Cyrus Ngo’o, Managing Director of the Autonomous Port of Douala (PAD).
In a context of heightened scrutiny of the performance of public enterprises, the Douala Port Authority held its 130th, 131st, and 132nd Board sessions on May 18, 19, and 21, 2026. Presented by Director General Cyrus Ngo’o, the 2025 financial statements confirm an overall positive momentum for the port, a strategic pillar of Cameroon’s economy and the country’s main logistics hub.
Standalone accounts show revenue of FCFA 74.896 billion, compared to FCFA 71.956 billion in 2024, representing an increase of FCFA 2.940 billion (+4.1%). Net profit also rose from FCFA 6.242 billion to FCFA 7.268 billion, up 16%. According to management, these results reflect improved port activity and better control of operating costs in a competitive regional logistics environment.
On a consolidated basis, the PAD Group recorded revenue of FCFA 119.616 billion, up from FCFA 114.199 billion in 2024, a 5% increase. However, consolidated net profit fell to FCFA 5.664 billion from FCFA 12.567 billion a year earlier, a 55% decline. This contraction is mainly attributed to exceptional accounting effects affecting RTC, following a tax reassessment estimated at over FCFA 12 billion.
Internal explanations indicate that RTC was required to provision a significant portion of this tax adjustment pending the outcome of ongoing litigation, which mechanically weighed on the group’s consolidated earnings. At the same time, the subsidiary’s turnover continued to grow, confirming sustained operational activity despite the accounting impact. PAD officials emphasize the importance of distinguishing between the parent company’s standalone accounts and the group’s consolidated accounts to avoid misinterpretation of overall performance.

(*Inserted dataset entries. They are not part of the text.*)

Simulation summary

BaSnTi2O6 in I4mm | GGA-PBE | lattice constant a: 5.441 Å | lattice constant c: 9.876 Å | density: 5.086 g/cm³ | mean distance to the nearest neighbour: 2.000 Å | mean distance from Sn to its 4 nearest neighbours: 2.310 Å
RhCo in P-6m2, under +2% of biaxial strain in the (0001) plane | GGA-PBEsol | lattice constant a: 2.672 Å | lattice constant c: 4.087 Å
InGaSc2O6 in No. 8 | SevenNet-0 (machine-learned potential) | formation energy: -2.60 eV/atom
B20 CrSi, neutral H in an interstitial position, in the chromium-rich limit, using a cell of 32 atoms | GGA-PBEsol | formation energy: -0.03 eV
bronze-phase TiO2(100) slab, thickness t = 5.9 Å | DFT-LDA (remark: doubtful: it includes the strain energy of another functional's geometry) | surface energy: 0.66 J/m2; vs experiment: TiO2 (rutile, P42/mnm): mean surface energy = 2.2 J/m² (anhydrous surface)
Ru2NiAl3 in Cmmm, (010) surface, 12.3 Å film | GGA-PBEsol | work function: 4.87 eV
Hf2CN in No. 166, neutral C vacancy, cell size N_atoms = 28 | r²SCAN | mean outward shift of the defect site's first shell of neighbours: 0.085 Å | largest shift of a host atom: 0.087 Å
Hf2TiNbN4 in No. 31 | GGA-PBE | density of states within about 0.4 eV of the Fermi level: 0.363 states/eV per atom
fcc Au(001) slab, thickness t = 4.1 Å | optB88-vdW | work function: 5.61 eV; vs experiment: work function = 5.47 eV (fcc, single crystal, (001) face)
SbAs(11-20) slab in No. 160, thickness t = 18.3 Å | r²SCAN | mean distance to the nearest neighbour: 2.647 Å | distance between the film's outermost nuclei: 16.08 Å | shortest distance between two atoms: 2.583 Å
CaZn2Sb2 in P-3m1, neutral Ca vacancy, 30-atom cell, from the pure elements | GGA-PBE | formation energy: 2.76 eV
Li4NH, (001) film, ≈10 Å thick, Li → Cu substitution at the outermost Li sites | BLYP | electron affinity: 3.41 eV
Ga2AlP2As in Cm, (010) surface, 7.8 Å film | GGA-PBEsol | mean distance to the nearest neighbour: 2.350 Å | distance between the film's outermost nuclei: 6.480 Å | shortest distance between two atoms: 2.322 Å
c-Si(111) slab, 9.5 Å thick hydrogen-passivated film | revTPSS | calculated band gap: 1.14 eV; vs experiment: bulk Si (diamond cubic, Fd-3m): band gap = 1.12 eV (300 K, absorptance spectroscopy with Tauc analysis)
Ga2InPAs2(100) slab in No. 119, thickness t = 8.1 Å | HSE06@PBE | calculated smallest direct gap: 1.713 eV
Al4HfZrC5 in No. 160 | GGA-PBE | density of states within about 0.4 eV of the Fermi level: 0.157 states/eV per atom
ScNbC2 in No. 166 | GGA-PBEsol (remark: without LO-TO splitting) | highest zone-center phonon frequency: 699 cm-1
CsCd4P3 in R-3m, (11-20) surface, 10.9 Å film | r²SCAN | electron affinity: 3.59 eV
orthorhombic GeS, sheet, 1L | GGA-PBE | mean electron effective mass: 0.27 m_e
SnGe in No. 166, Ga incorporated on the Sn sublattice, 1 out of 14 | GGA-PBE (remark: doubtful: it includes the strain energy of another functional's geometry) | substitution energy: 0.10 eV
BiCuSeO(100) slab in No. 129, thickness t = 5.9 Å | HSEsol (remark: doubtful: the step to a band edge, which was taken from another method's bands, may not hold here) | calculated band gap: 0.00 eV; vs experiment: bulk BiCuSeO (P4/nmm): band gap = 0.82 eV (powder, infrared diffuse reflectance)
FeCoNi2B4 in No. 6, Mn incorporated on the Fe sublattice, 1 out of 4 | GGA-PBE (remark: doubtful: it includes the strain energy of another functional's geometry) | substitution energy: -0.07 eV
LaB6 in Pm-3m, (110) surface, 11.7 Å film | r2SCAN+D3(BJ) | work function: 4.97 eV; vs experiment: work function = 2.5 eV (single crystal, (110) face)
InGaSe2 in R3m, sheet, 2 layers | PBE+D3 (remark: doubtful) | ionization energy: 5.36 eV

PBEsol gives SrCa2Zn2Si2 (R-3m) an elastic constant C33 of 51.57 GPa, an elastic constant C44 of 13.90 GPa, a Poisson's ratio (Hill average) of 0.226, a longitudinal speed of sound in a polycrystal of 4.778 km/s, a transverse speed of sound in a polycrystal of 2.843 km/s and an elastic Debye temperature of 318.3 K.

HSE06 gives Sr2AuN (R3m) a calculated smallest direct gap of 1.320 eV.

PBEsol gives Ge3O4 (P4_2/mbc) a volume of 13.0 Å³ per atom.

HSE06 gives neutral Vac_Hf (site 1 of 3) in Hf3Nb3TiC7 (Cm) (vs. pure elements, 42 atoms/cell) (remark: doubtful: it includes the strain energy of another functional's geometry) a formation energy of 8.55 eV.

Compound  Symmetry  Method  MLIP-predicted CLTE at room temperature, averaged over the three axes [10⁻⁶/K]  Linear thermal expansivity α averaged over 300–1000 K with a machine-learned force field [10⁻⁶/K]  Mean Grüneisen constant at room temperature using a machine-learned force field  MLIP-predicted isochoric thermal pressure coefficient at room temperature [MPa/K]  experiment
NaAlSi3O8  P-1  a learned potential, quasi-harmonic to first order, on a structure that the potential relaxed and DFT didn't  7.96  9.5  0.67  1.38  linear thermal expansion coefficient 9.63 10⁻⁶/K (295 K)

Simulation summary

Formula	Space group	Theory	Shear modulus [GPa]	Modulus of elasticity in tension [GPa]
FeNi₄Al₆	Immm	r2SCAN meta-GGA	93	231
Fe₁₁O₁₆	Cm	r2SCAN+U	61	161
MgAuBi	F-43m	r2SCAN+rVV10	23	62
MgSO₃·5H₂O	P1	r2SCAN meta-GGA	17	44
MgAl₂ZrN₄	R-3m	r2SCAN meta-GGA	111	278
LaThCo₄B₄	F222	r2SCAN meta-GGA	64	171
Fe8O9(OH)6	C2/m	r2SCAN+U+rVV10	56	142
WMoN4	P-6m2	r2SCAN meta-GGA	230	569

In its communications, the Douala Port Authority stresses that its core indicators remain on an upward trend and rejects interpretations suggesting a structural decline in performance. The institution insists that its results must be analyzed within a rigorous accounting framework, in a context where the complexity of consolidated structures can lead to public misunderstanding.
Beyond the financial figures, the Board reviewed several strategic issues, including tariff policy, human resources management, public procurement procedures, and the progress of key infrastructure projects such as the modernization of the Boscam quay and the development of the port railway network. Discussions also covered ongoing negotiations with international partners, including JAN DE NUL and CREDENDO, as part of infrastructure modernization efforts.
The Board also approved the 2025 social report and performance report, as well as the group’s financial statements. PAD’s total balance sheet stands at FCFA 529.26 billion, with pre-tax earnings of FCFA 14.09 billion. At the end of the sessions, the Board Chairman commended the efforts of management and staff, highlighting the modernization drive and competitiveness of the Douala-Bonabéri Port, the main maritime gateway for Cameroon and the sub-region.
In an environment marked by regional port competition and increasing demands from global logistics chains, PAD aims to strengthen its strategic position through infrastructure modernization, digital transformation of procedures, and improved operational performance—a trajectory the institution describes as broadly stable and geared toward sustainable growth.